MAKER FAIRE ROME - Intel Corporation CEO Brian Krzanich today announced a collaboration agreement with Arduino LLC, the leading open-source hardware platform in the maker and education community. Krzanich also unveiled the Intel® Galileo board, the first product in a new family of Arduino-compatible development boards featuring Intel® architecture.
Intel(R) Galileo - Intel(R) Galileo is the first in a line of Arduino-compatible development boards based on Intel architecture. (Photo: Business Wire)
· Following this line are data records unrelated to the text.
Triclinic InGa3PSb3 from first principles

The starting structure is that of GaSb (F-43m), with 1/4 of the Sb replaced by P and 1/4 of the Ga replaced by In in one ordered arrangement.

The geometry is from r2SCAN (our DFT code, 500 eV cutoff). Values from PBEsol (our DFT code) and the machine-learned potential PET-OMAD-S follow a separate relaxation.

Computing times, on virtual CPUs of a shared Intel Xeon server
Method | k-points | One run
r2SCAN (our DFT code) | 9×9×5 | 2.6 min on 8 CPUs
r2SCAN (VASP) | 9×9×5 | not given
PBEsol (our DFT code) | 9×9×5 | 2.7 min on 6 CPUs
SCAN+rVV10 (VASP) | 9×9×5 | not given
r2SCAN+SOC (our DFT code) | 9×9×5 | 9 min on 8 CPUs
HSE06 (VASP) | 8×8×6 | not given
PET-OMAD-S | n/a | under 1 s on 1 CPU
One run is the wall time to compute the 8-atom cell from scratch, at fixed geometry with those k-points, plus any analysis of its bands, orbitals and charges, which differs between methods. HSE06 (VASP) takes its exact exchange from every second k-point along each axis.

To within 0.02 Å, the relaxed crystal has the higher symmetry Cm. In a test of crystals so near a higher symmetry, about one in twenty had stopped over 1 meV per atom short of its minimum. The formation energy's elemental references include orthorhombic P. The hardness isn't simulated, but is estimated as 0.151 times the shear modulus, by Teter's empirical rule. In tests on known covalent crystals, that was typically within 20% of the measured hardness, and at times 50% off. It leaves out the hardening of real samples by alloying, dopants and other defects. The density of states is a broadened average over interpolated bands, and can be 20% or more from the value at the Fermi level itself.

The crystal is triclinic (P1). Its primitive cell in POSCAR format:
InGa3PSb3
1.0
-7.1541 -2.1426 -0.0066
-7.1541 2.1428 -0.0066
1.294 0 -7.3183
P Ga In Sb
1 3 1 3
Direct
0.552 0.5518 0.1841
0.0037 0.0035 0.0175
0.5061 0.5058 0.4829
0.2545 0.2554 0.7503
0.7333 0.733 0.2471
0.0669 0.0666 0.6881
0.8155 0.8163 0.9357
0.318 0.3177 0.4443

Property | r2SCAN | PBEsol | PET-OMAD-S
Formation energy (eV/atom) | −0.227 | −0.109 | −0.115
Volume per atom (Å³) | 28.05 | 27.70 | 27.63
Bulk modulus (GPa) | n/a | 53 | 51
Vickers hardness estimate (GPa) | n/a | 4.4 | 3.7
Density of states at E_F (states/eV per atom) | 0.02 | 0.05 | n/a

It has no band gap in r2SCAN. It has none in HSE06 either.

At 0 K, PBEsol finds no imaginary vibration at the zone centre.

Arduino development kits and software programming interface make it easier for artists, designers and other do-it-yourself enthusiasts – who often don’t have technical backgrounds – to create interactive objects or environments. Building on the Galileo development board, Intel and the Arduino community will work closely together on future products that bring the performance, scalability and possibilities of Intel technology to this growing community of makers. Also as part of this effort, Krzanich announced a large-scale donation of 50,000 Intel® Galileo boards to 1,000 universities worldwide over the next 18 months. “Through our ongoing efforts in education, we know that hands-on learning inspires interest in science, technology, engineering and math,” said Krzanich. “I’ve been a ‘maker’ for many years and am passionate about the exciting possibilities of technology and what can be created with it. We look forward to a productive collaboration with Arduino and to providing this community with some incredible Intel products that will help push the boundaries of our imaginations.” Today, Intel is working with 17 universities across six continents to develop curriculum based on the new Intel Galileo board. The goal of the education effort is to put the power of Intel technology into the hands of as many educators and students as possible. The company expects to name additional universities in the coming months. “We’re thrilled to be working with Intel and to having the performance of Intel technology for the first time in our development boards,” said Massimo Banzi, founder of the Arduino community. “I look forward to our collaboration and believe that our work together will produce some fantastic development vehicles that help foster some very exciting innovations.”